The Islamabad Security Dialogue is being organized by the Pakistan government’s National Security Division and its advisory board. Inaugurating the dialogue on March 17, Prime Minister Imran Khan had also brought up themes reiterated by Bajwa. “National security is also about non-traditional issues like climate change and food security which threaten Pakistan and its overall security,” Khan had said.
Noting that Pakistan’s perennial dispute with India has come in the way of the country realizing its full geoeconomic potential in terms of leveraging its geographical location at the intersection of South and Central Asia, Bajwa claimed that the “Kashmir dispute is obviously at the head of this problem.” “It is important to understand that without the resolution of Kashmir dispute through peaceful means, process of sub-continental rapprochement will always remain susceptible to derailment due to politically motivated bellicosity.”
In his speech, Bajwa described his country’s geoeconomic shift in terms of four “core pillars”: peace (including inside the country); non-interference in the affairs of other states; trade and connectivity within the region; and “sustainable development and prosperity through establishment of investment and economic hubs within the region.”
Early last month – in a hint that sections of the Pakistani establishment were rethinking its India policy – Bajwa had noted that Pakistan wished to “extend the hand of peace in all directions.” On February 25, India and Pakistan had issued a joint statement recommitting themselves to the informal 2003 ceasefire agreement.

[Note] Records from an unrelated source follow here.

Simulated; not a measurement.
{"material": "amorphous Ge₃₀As₁₂Te₃₃.₆Se₂₄.₄", "family": "chalcogenide glasses", "design": {"Ge": 30, "As": 12, "Sb": 0, "Si": 0, "Ga": 0, "chalcogens": {"Te": 58, "Se": 42}}, "nominal_atomic_percent": {"Ge": 30, "As": 12, "Te": 33.64, "Se": 24.36}, "method": "One small cell of this glass, which a learned potential quenched from the melt. r²SCAN-D3 in the DFT code relaxed the atoms without spin, in a cell whose volume the potential had set, and HSE06 was run on the result. A gap lies between a cell's highest filled and lowest empty levels at Γ. The gap without tail states leaves about four orbitals per hundred atoms out of each band. The formation energy is from the elements' crystals, with no correction. The quench is many orders of magnitude faster than any real melt's, and the glass has no hydrogen or pores, so a deposited film may be denser or lighter. This composition may crystallise or unmix when it is really melted. In tests r²SCAN-D3 lowered the potential's resting cells by 20 to 75 meV/atom, so the potential's structures are approximate.", "check_against_measurements": "None of these values has been checked against measurements.", "atoms_in_the_cell": {"As": 10, "Ge": 25, "Se": 20, "Te": 28}, "shows_crystalline_order": false, "formation_energy_ev_per_atom": 0.002, "r2scan_gap_ev": 0.626, "r2scan_gap_without_tail_states_ev": 1.026, "hse06_gap_ev": 0.922, "hse06_gap_without_tail_states_ev": 1.367, "relaxation": {"converged": true, "steps": 17, "energy_change_ev": -3.299, "largest_force_left_ev_per_angstrom": 0.043}, "structure_from_the_learned_potential": {"cubic_cell_side_angstrom": 13.845, "positions_angstrom": {"As": [[5.293, 12.5, 8.243], [3.648, 7.857, 8.489], [5.36, 1.393, 3.111], [4.569, 2.921, 9.054], [6.934, 9.55, 13.416], [8.578, 6.44, 0.666], [6.313, 3.565, 2.368], [6.737, 9.363, 1.971], [13.067, 0.147, 9.353], [5.376, 1.903, 5.553]], "Ge": [[3.228, 3.936, 7.142], [7.867, 8.433, 6.34], [8.585, 10.425, 4.927], [9.163, 0.14, 3.205], [2.017, 3.467, 0.684], [6.188, 3.621, 13.711], [1.77, 11.666, 9.907], [8.601, 8.331, 8.824], [13.572, 6.117, 1.797], [11.639, 11.317, 4.101], [3.392, 11.462, 2.231], [10.977, 0.186, 6.311], [3.049, 5.343, 11.316], [1.695, 8.684, 12.858], [4.102, 10.905, 6.702], [2.942, 2.115, 3.351], [1.722, 0.029, 6.707], [8.838, 12.099, 9.622], [0.167, 9.337, 2.43], [6.917, 11.817, 1.944], [10.924, 5.726, 5.441], [0.935, 5.966, 9.988], [11.243, 5.577, 8.646], [9.577, 2.834, 0.032], [5.579, 11.199, 10.341]], "Se": [[10.812, 3.899, 7.004], [0.264, 4.819, 13.666], [10.43, 11.482, 6.201], [7.315, 12.443, 11.44], [13.595, 10.111, 4.639], [6.985, 12.188, 4.351], [3.579, 7.137, 12.775], [12.38, 8.097, 1.144], [9.053, 8.528, 13.328], [4.334, 9.266, 2.344], [9.15, 6.123, 9.662], [7.521, 11.797, 7.626], [13.288, 12.966, 7.111], [7.702, 2.182, 12.556], [13.344, 11.998, 10.69], [12.826, 4.576, 10.155], [3.115, 4.418, 2.549], [6.636, 5.911, 13.18], [8.808, 12.947, 0.993], [1.412, 1.381, 1.641]], "Te": [[11.02, 12.801, 12.828], [5.184, 5.373, 9.718], [8.428, 6.347, 4.839], [1.442, 2.47, 5.703], [9.988, 9.793, 2.804], [2.591, 0.234, 9.216], [6.312, 8.675, 10.16], [3.783, 2.958, 12.627], [7.901, 1.904, 6.177], [0.099, 8.316, 10.712], [1.868, 9.997, 7.836], [5.117, 8.43, 6.206], [11.934, 13.811, 3.393], [4.921, 12.937, 0.692], [1.762, 7.334, 2.862], [8.891, 2.929, 2.636], [10.463, 5.178, 13.231], [10.334, 0.442, 9.182], [12.313, 4.576, 3.465], [5.184, 4.548, 5.554], [3.21, 12.547, 4.79], [11.805, 1.468, 13.431], [1.744, 6.162, 7.413], [11.973, 7.527, 7.067], [3.364, 10.926, 11.839], [10.339, 10.006, 9.874], [7.173, 2.092, 8.829], [1.022, 11.385, 1.066]]}}, "structure_relaxed_by_dft": {"cubic_cell_side_angstrom": 13.845, "positions_angstrom": {"As": [[5.33, 13.063, 8.222], [3.618, 7.94, 7.99], [5.201, 1.193, 3.711], [5.289, 2.723, 9.634], [6.279, 9.094, 13.096], [8.387, 6.174, 0.47], [6.266, 3.279, 2.694], [6.488, 9.297, 1.699], [12.86, 0.118, 9.594], [5.315, 1.875, 6.112]], "Ge": [[3.049, 4.134, 7.764], [7.715, 8.283, 6.219], [8.467, 10.293, 4.886], [9.17, 0.007, 3.556], [2.188, 3.474, 0.908], [6.128, 3.056, 0.182], [1.594, 11.516, 9.788], [8.415, 8.43, 8.668], [13.705, 6.27, 1.859], [11.622, 11.101, 4.02], [3.449, 11.871, 2.203], [11.069, 0.086, 6.229], [3.176, 5.54, 11.569], [2.257, 9.025, 12.821], [4.56, 11.348, 6.352], [2.868, 2.109, 3.705], [1.673, 0.16, 6.866], [8.861, 12.101, 9.572], [0.456, 9.447, 2.269], [6.921, 11.759, 1.803], [10.892, 5.825, 5.239], [1.028, 6.145, 9.824], [11.095, 5.835, 8.432], [9.572, 2.618, 0.114], [5.535, 11.39, 10.016]], "Se": [[11.072, 4.042, 6.835], [0.442, 4.824, 13.843], [10.428, 11.39, 6.107], [7.337, 12.227, 11.394], [13.615, 9.963, 4.508], [6.778, 11.9, 4.239], [4.22, 7.457, 12.871], [12.665, 8.246, 0.971], [8.383, 8.014, 12.741], [4.119, 9.563, 1.814], [8.878, 6.177, 9.349], [7.568, 11.928, 7.602], [13.222, 12.956, 7.381], [7.706, 1.596, 12.918], [13.11, 12.149, 11.186], [12.646, 5.112, 10.072], [3.305, 4.377, 2.81], [6.542, 5.209, 13.144], [9.05, 12.663, 1.403], [1.449, 1.43, 1.876]], "Te": [[11.131, 12.606, 12.915], [4.998, 5.355, 9.622], [8.341, 6.213, 4.727], [1.261, 2.558, 5.768], [10.004, 9.325, 2.987], [2.655, 0.193, 9.302], [6.043, 8.802, 9.753], [3.795, 2.775, 12.723], [7.898, 2.054, 6.224], [0.542, 8.538, 10.752], [2.34, 10.249, 7.477], [5.106, 7.962, 5.768], [11.997, 13.623, 3.414], [5.111, 13.211, 0.659], [1.985, 7.399, 2.819], [8.903, 2.75, 2.741], [10.366, 4.923, 13.067], [10.258, 0.496, 9.416], [12.238, 4.678, 3.295], [4.912, 4.475, 5.88], [2.8, 12.776, 4.724], [11.808, 1.364, 13.55], [1.57, 6.407, 7.093], [11.645, 7.798, 6.784], [3.474, 11.327, 11.712], [10.313, 9.935, 9.713], [7.711, 2.553, 9.07], [1.038, 11.655, 1.034]]}}, "run_times": ["a learned potential's quench at 0.5 K/ps in LAMMPS, 4 melts to a run, 4 runs (399 to 401 atoms): 5,335 to 5,434 s each on 4 vCPUs (AMD EPYC).", "a learned potential's quench of 6 small cells in LAMMPS (81 atoms): 188 s on 4 vCPUs (AMD EPYC).", "r²SCAN-D3 relaxation, 6 runs (80 to 83 atoms): 173 to 700 s each on 16 vCPUs (Intel Xeon).", "r²SCAN-D3 single point, 6 runs (80 to 83 atoms): 11 to 54 s each on 16 vCPUs (AMD EPYC, Intel Xeon).", "HSE06 single point, 6 runs (80 to 83 atoms): 45 to 98 s each on 16 vCPUs (Intel Xeon)."]}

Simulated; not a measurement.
{"formula": "HfZr3V8", "space_group": "R3m", "property": "magnetic moments under pressure", "method": {"name": "r²SCAN, from cells of slightly less and more volume with the shape and atoms relaxed, at 0 K", "program": "dft", "known_error": "In our tests of r²SCAN on three strongly magnetic metals, the net moment's fall with pressure was within 12% of the measured one in two of them, but three times too small in YFe₂, and in 29 crystals whose d ln m/d ln V was 1 or more, another meta-GGA found no magnetic order in half, and typically differed by a factor of two in the rest."}, "notes": ["The values leave out spin–orbit coupling.", "The remaining notes are on the crystal's structure and ground state.", "r²SCAN can give a metal moments that are too large, or that the real one lacks, and can choose the wrong order.", "r²SCAN's large moments on V made several metals' volumes over 5% too large in our tests."], "caution": "Some of these results are doubtful; see the notes after them.", "structure": {"cell": {"a": 5.196, "c": 26.161}, "sites": [["Hf", "3a", 0, 0, 0], ["Zr", "3a", 0, 0, 0.1249], ["Zr", "3a", 0, 0, 0.5001], ["Zr", "3a", 0, 0, 0.6255], ["V", "3a", 0, 0, 0.3129], ["V", "3a", 0, 0, 0.8125], ["V", "9b", 0.1663, 0.8337, 0.8966], ["V", "9b", 0.167, 0.833, 0.3953]], "relaxed_in": "r²SCAN", "starting_structure": "a calculated one from the Alexandria database"}, "values": {"log_moment_slope_with_log_volume": 3.45, "hydrostatic_bulk_modulus_GPa": 105}, "ground_state": {"method": "r²SCAN", "program": "dft", "energy_above_hull_meV_per_atom": 64, "magnetic_order": "ferrimagnetic", "kind_of_order_is_decided_in_this_method": false}, "notes_on_the_results": {"notes": ["With 2% less and more volume (steps of 0.02 in ln V), and the shape and atoms relaxed, in the same magnetic order, the pressure changes by +2.13 and −2.07 GPa, which is a bulk modulus of 105 GPa. Each 1% of volume changes a by 0.25% and c by 0.49%.", "The integral of the spin density's size, which is 0.95 μB per atom, changes by −7.18% when squeezed and by +6.63% when stretched, so d ln m/d ln V is 3.45. The net moment changes by −0.001 and −0.039 μB per formula unit.", "In this method a strain lowers the structure's energy, so it is mechanically unstable, and these results are for it with its symmetry kept.", "The remaining notes are on the crystal's structure and ground state.", "The magnetic order is undecided, since the lowest states are too close to rank with confidence.", "In its magnetic order, a distortion strains the crystal by up to 2.0% and shifts atoms by up to 0.02 Å, which is averaged out in the structure that is given."]}, "run_times": {"this_property": ["r²SCAN relaxation in a fixed cell, 9 runs (12 atoms, 500 k-points, spin-polarised): from 84 s to 4.1 min (both of those: 3 steps) on 16 vCPUs, summing to 25 min."]}}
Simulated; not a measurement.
{"conductor": "RuAl (CsCl type)", "grain_boundary": "asymmetric 52.2° boundary (3 -4 0)/(2 -11 10) (Σ75)", "guest": "O", "series": ["O at the asymmetric 52.2° boundary (3 -4 0)/(2 -11 10) (Σ75) of RuAl (CsCl type)", "1.5 guests per nm² at the asymmetric 52.2° boundary (3 -4 0)/(2 -11 10) (Σ75) of RuAl (CsCl type)"], "method_of_the_energies": "Plane-wave PAW DFT in our DFT code, at 0 K, without vibrations or spin–orbit coupling. The periodic cell has 314 atoms, and two boundaries about 16 Å apart, which an inversion makes alike. r²SCAN relaxed its atoms (to 0.015 eV/Å, on a coarser mesh, and without the program's test for saddles) and its third vector. The energies are single points on a mesh of 16 k-points in the whole zone, with a Gaussian smearing of 0.15 eV extrapolated to none, and with the search for lower electronic states on. Those in PBEsol and RPBE are on r²SCAN's structures, scaled evenly to each method's own bulk volume. The plane waves fade out smoothly around 540 eV in r²SCAN, 510 eV in PBEsol and 510 eV in RPBE. The segregation energy is the mean cost of moving a guest to the boundary from the perfect crystal, so a negative one favours the boundary. In the perfect crystal the guest has the lowest of 1 form that r²SCAN relaxed, in holes that a learned potential proposed. That cell is fixed, and has 144 sites and 70 k-points. Any of the host's formula units that are gained or lost count at the bulk's energy. The clean boundary has the same cutoffs and k-points.", "method_of_the_resistance": "Landauer transmission at zero bias between two semi-infinite perfect crystals, from plane-wave PAW DFT in our DFT code, in r²SCAN, PBEsol and LAK (the meta-GGA of Lebeda, Aschebrock and Kümmel), all on one structure. The junction's potential comes from a slab of 460 atoms, with about 15 Å or more of each crystal, k-points that span 38 Å or more, a Gaussian smearing of 0.1 eV and no search for lower electronic states. Each crystal's potential comes from a bulk run of its own. The plane waves fade out smoothly around 540 eV in r²SCAN, 510 eV in PBEsol and 570 eV in LAK. The conductance per area, G, is averaged over the electrons' energies at 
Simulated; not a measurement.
{"formula": "Mg7Ga", "space_group": "P-6m2", "property": "plasma frequency and Fermi velocity", "method": {"name": "r²SCAN", "program": "The DFT code and BoltzTraP2 26.3.1", "known_error": "In our tests on 28 metals, its plasma frequencies missed the measured ones by 13% in the median and were mostly too high, most of all in the magnets Fe and FeSn, at 1.7 and 2.6 times the measured."}, "notes": ["BoltzTraP2 interpolated the bands from 1615 irreducible k-points. The sums over the Fermi surface are at 300 K, without spin–orbit coupling. The plasma frequency is Drude's, unscreened. All electrons are taken to have one mean free path λ, which isn't calculated. Correlations that make electrons heavier are left out."], "values": {"plasma_frequency_eV": 5.85, "rms_fermi_velocity_1e5_m_per_s": 8.88, "resistivity_times_mean_free_path_1e-16_ohm_m2": 13.4, "lowest_plasma_frequency_eV": 5.8, "highest_plasma_frequency_eV": 5.95, "resistivity_times_mean_free_path_along_best_axis_1e-16_ohm_m2": 13.1, "resistivity_times_mean_free_path_along_worst_axis_1e-16_ohm_m2": 13.6}, "structure": {"cell": {"a": 6.246, "c": 5.071}, "sites": [["Mg", "1a", 0, 0, 0], ["Mg", "3j", 0.4977, 0.5023, 0], ["Mg", "3k", 0.8338, 0.1662, 0.5], ["Ga", "1d", "1/3", "2/3", 0.5]], "relaxed_in": "r²SCAN", "starting_structure": "a calculated one from the Materials Project"}, "ground_state": {"method": "r²SCAN", "program": "dft", "energy_above_hull_meV_per_atom": 37, "magnetic_order": "none"}, "notes_on_the_results": {"notes": ["The plasma frequency is 5.80 eV in the ab plane and 5.95 along c, with a root mean square of 5.85. On their own k-mesh, these sums have 0.36 states per eV and atom at the Fermi level.", "The resistivity times λ is 13.6 × 10⁻¹⁶ Ω m² in the ab plane and 13.1 along c, with a harmonic mean of 13.4."]}, "run_times": {"this_property": ["r²SCAN single point with band energies, 2 runs (8 atoms, 392 k-points): 33 s (bands at 50 k-points) and 36 s (bands at 112 k-points) on 4 vCPUs (Intel Xeon).", "r²SCAN single point with band energies, 7 runs (8 atoms, 392 k-points): from 11 s (bands at 320 k-points) to 31 s (bands at 1,615 k-points) on 16 vCPUs (AMD EPYC), summing to 2.0 min.", "BoltzTraP2, band interpolation and Boltzmann transport, 5 runs (8 atoms, 8 bands): from 13 s (112 irreducible k-points) to 30 s (1,615 irreducible k-points) on 4 vCPUs (AMD EPYC), summing to 91 s.", "Together these used 43 vCPU-minutes."]}}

Reporting on the development, the Indian press noted that the joint statement was the result of considerable back channel talks between the two countries, conjecturally involving Indian National Security Advisor Ajit Doval and Khan’s Special Assistant on National Security Division and Strategic Policy Planning Moeed Yusuf.
Interestingly, as an Indian Express article on Bajwa’s March 18 speech has already noted, the absence of any explicit demand from the Pakistan army chief that India restores the statehood of Jammu and Kashmir (which, in any event, is also something the Modi government has committed to on record) or the restoration of the now federally controlled territory’s autonomous status through Article 370 of the Indian constitution suggests a considerable softening of Pakistan’s stance on the matter. The newspaper also accurately assessed Bajwa’s omission of Pakistan’s traditional position that the Kashmir dispute be resolved in line with old United Nations Security Council resolution as a significant shift.
However, experts remain cautious about Bajwa’s statements, noting that they will have to matched with actions, especially when it comes to Pakistan’s support for cross-border terrorism in Afghanistan as well as India. Others note that even a single terrorist attack on Indian soil that New Delhi adjudicates to have emanated from Pakistan could shatter the fragile peace now in the making. To be sure, such an attack would be viewed by the hawkish Modi government as further evidence of Pakistan’s perfidy or duplicity.
But it also needs to be kept in mind (as I argued in a 2016 research paper), that Pakistan exhibits many hallmarks of a non-unitary state, where sections of the security establishment have worked at cross purposes in the past. It may very well be that despite Bajwa’s commitments (assuming they are sincere), others in Pakistan may seek to muddy waters when it comes to India based on their own incentives.